Stack Overflow
I’m not a huge fan of karma-accumulation websites. You know what kind of site I mean: Other people can vote up or down your stories and comments, and you get points when you’re voted up, and lose points when you’re voted down. There are lots of these, each with their own scoring foibles: Digg and Reddit are two of the most well-known. Slashdot has done it for a while (in fact, I think they’re why I still call this concept “karma”). The concept is good: You limit the requirements for moderators by allowing users to essentially moderate each other. If a post or comment gets enough down votes, it might vanish. If a post gets a lot of up votes, it becomes more prominent. Fewer dedicated moderators generally means lower overhead costs and, in theory, a “fairer” moderation policy.
In practice, though, there are a lot of things to not like about these schemes. Accumulating points becomes an end in itself, which leads to posting a lot of simple or purposely-misrepresented posts (“whoring”).

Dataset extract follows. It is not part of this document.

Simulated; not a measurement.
{"formula": "LaVO4", "space_group": "I4_1/a", "property": "spin–orbit splittings at the band edges", "method": {"name": "r²SCAN with spin–orbit coupling", "program": "dft", "known_error": "In our tests on 11 semiconductors with no atom heavier than tellurium, r²SCAN's split-off energies were typically 5% under the measured ones (in Carrier and Wei, arXiv:cond-mat/0403409), while its gaps are usually too narrow, and its spin splittings have had only one test against measurement (Sakano et al., arXiv:1205.3005)."}, "notes": ["The bands, and so the gap, were made self-consistent with spin–orbit coupling, with no atom moved.", "The crystal has an inversion, which with time reversal keeps every level twofold, so no band's spins are split.", "Coordinates of k are in the reciprocal axes of the conventional cell.", "The remaining notes are on the crystal's structure and ground state.", "In our tests on thirteen oxides of pentavalent V, the gap in r²SCAN was from 13% narrower than the measured one to 30% wider, and more often wider."], "caution": "The crystal's structure or ground state is in some doubt; see the notes after the results.", "structure": {"origin_choice": 2, "cell": {"a": 5.199, "c": 11.951}, "sites": [["La", "4a", 0, 0.25, 0.125], ["V", "4b", 0, 0.25, 0.625], ["O", "16f", 0.1269, 0.0022, 0.7025]], "relaxed_in": "r²SCAN", "starting_structure": "a guess, made by putting other elements into a known structure and scaling its cell"}, "values": {"r²SCAN_gap_without_the_coupling_eV": 3.51, "r²SCAN_gap_with_the_coupling_eV": 3.51, "valence_top_at": "Γ", "conduction_bottom_at": "near k = (0, 0, 0.92)", "valence_spin_splitting_meV": 0, "valence_spin_splitting_coefficient_α_eV_Å": 0, "conduction_spin_splitting_meV": 0, "conduction_spin_splitting_coefficient_α_eV_Å": 0}, "measured": ["Measured on LaVO4 (monoclinic monazite, P21/c): band gap 3.5 eV (powder)."], "ground_state": {"method": "r²SCAN", "program": "dft", "energy_above_hull_meV_per_atom": 18, "magnetic_order": "none"}, "notes_on_the_results": {"notes": ["Without the coupling, neither edge is a threefold level that lies clear of the other bands, so no split-off energy is given.", "The remaining notes are on the crystal's structure and ground state.", "The crystal's relaxation began in space group C2/c with 12 atoms in the primitive cell, and ended within 0.03 Å of the higher symmetry of space group I4_1/a.", "The crystal lies 18 meV per atom above another structure of this formula, one from the Materials Project in space group I4_1/amd.", "Another structure of this formula, a measured one (COD 2300278) in space group P2_1/c, lies 8 meV per atom below the crystal."]}, "run_times": {"this_property": ["r²SCAN+SOC single point with band energies (12 atoms, 75 k-points, with a search for the band edges over many further k-points): 13 s on 16 vCPUs (AMD EPYC)."]}}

When points are used to control if your posts are seen at all, creating multiple sockpuppet accounts to vote up your own contributions (“gaming”) is inevitable. On the larger sites, an above-the-fold link can mean tens of thousands of hits; gaming then becomes a lucrative business. Preventing whoring and gaming through algorithms can work, but search engine optimizers are smart and tenacious. It’s a continuous arms-race.
Stack Overflow is a point (“reputation”) accumulating site that somehow works extremely well. At first glance, it is a simple programming question-and-answer forum where you gain reputation for answering questions and having those answers voted up or chosen as “correct” by the asker. But there’s a number of things I haven’t seen anywhere else that makes Stack Overflow excel where other sites struggle. The most obvious difference is that you are able to do more things as you gain reputation. You can’t even vote up questions or answers until you’ve received a couple of votes of your own, increasing the burden to entry for sockpuppets and gaming. Maybe more importantly, points accumulation isn’t single dimensional. Stack Overflow gives you badges for activities that are difficult to game, and displays your badge count right next to your reputation.

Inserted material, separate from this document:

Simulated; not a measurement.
{"material": "LaAl₀.₇₅Y₀.₂₅O₃/KNbO₃ on LaAl₀.₇₅Y₀.₂₅O₃(001)", "family": "junctions of perovskite oxides", "design": {"substrate": "LaAl0.75Y0.25O3", "face": "001", "first": "LaAl0.75Y0.25O3", "second": "KNbO3"}, "junction": "LaAl₀.₇₅Y₀.₂₅O₃/KNbO₃ on LaAl₀.₇₅Y₀.₂₅O₃(001)", "structure": "perovskite", "substrate": "LaAl₀.₇₅Y₀.₂₅O₃", "face": "(001)", "method": {"program": "dft", "version": "0.2.0 for most permittivities and relaxations of superlattices", "settings": "PAW at 520 eV. Each layer is relaxed in r²SCAN as a strained bulk crystal. Its band edges are those of a dielectric-dependent hybrid, which is PBE0 with its share of exact exchange set once to the inverse of the layer's electronic permittivity in r²SCAN. r²SCAN adds the shifts from a finer k-mesh and from spin–orbit coupling. The potentials at the atoms of an r²SCAN superlattice line up the two layers, whose middles are held while the interfaces relax, and the barriers are the mean of its two interfaces'."}, "check_against_measurements": {"summary": "The barrier for holes was compared with five measured junctions (Schafranek et al., 2011; Treske et al., 2015; Baniecki et al., 2017; Kim et al., 2019; Hoffmann et al., 2026), which are too few for a verdict. Two of the five are photoemission values that their authors think 0.3 and 0.4 eV too small, and two more junctions were left out since laboratories disagree. Its mean error was 0.58 eV in a value, more than the measured values' mean size of 0.34 eV, and 0.43 eV in a change between two junctions, which beats predicting no change (0.73 eV) only through one of the five. Two barriers calculated as 1.1 eV were measured as 0.16 and 0.30 eV, and one calculated as −0.54 eV as 0.15 eV. HSE06, which hadn't been chosen beforehand, did better on the same five, with 0.37 eV in a value and 0.16 eV in a change. The barrier for electrons did worse than predicting no change, with a mean error of 1.2 eV on six junctions, whose values were derived from valence offsets and gaps, or from tunnelling fits that their authors call underestimates (Kim et al., 2017 and 2019; Cho et al., 2021). Alloys and the gaps are unchecked.", "properties": {"barrier for holes": {"bar": "missed, with too few cases, an error in a change of 0.43 eV, against a bar of 0.35 and 0.73 for predicting no change, and an error in a value of 0.58 eV, against a bar of 0.17", "least_change_taken_as_resolved": "0.75 eV"}}, "failed": {"barrier for electrons": "an error in a change of 0.83 eV, against a bar of 0.13 and 0.27 for predicting no change"}}, "warnings": "An alloy is one small ordered cell, the interfaces are undoped, and the atoms don't vibrate. Whether a layer could be grown, or would relax its strain, separate or take another structure, is untested. Each bulk layer keeps a centre of inversion, so a ferroelectric is calculated unpolarised. The superlattice's free planes can polarise. In five junctions with a titanate, barring their moves in the plane changed the r²SCAN line-up by up to 0.05 eV. Relaxed in the DFT code's r²SCAN, eleven alloys' lattice constants lay from 0.1% below to 0.8% above the interpolated ones, so an alloy's strains can be out by that much. Two B cations in equal amounts are in rock-salt order, whose gap may be far from a random alloy's. The layers share an AO plane at one interface and a BO₂ plane at the other, and the barriers are the mean of the two. Those planes leave no charge even where the cations' valences differ, so any electron gas is left out.", "definitions": "The barrier for electrons is the second layer's conduction edge less the first's, and that for holes is the first's valence edge less the second's. Of the four methods, the last is the result, and the only one that the check against measurements speaks of. The substrate only sets the lattice in the plane. Strain is positive under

But there’s a bigger reason why this works on Stack Overflow. There’s no real benefit to gaming or whoring. Since the focus of the website is question-and-answer, instead of directing traffic to other websites, there’s almost no way to make a profit from having a question voted way up. And the relative smallness of the audience compared to some of the giants out there means that even if there was a way to turn a profit, focusing on other sites would still give you a better return. What’s left to be seen is if Stack Overflow can keep such a high signal-to-noise ratio as it continues to grow.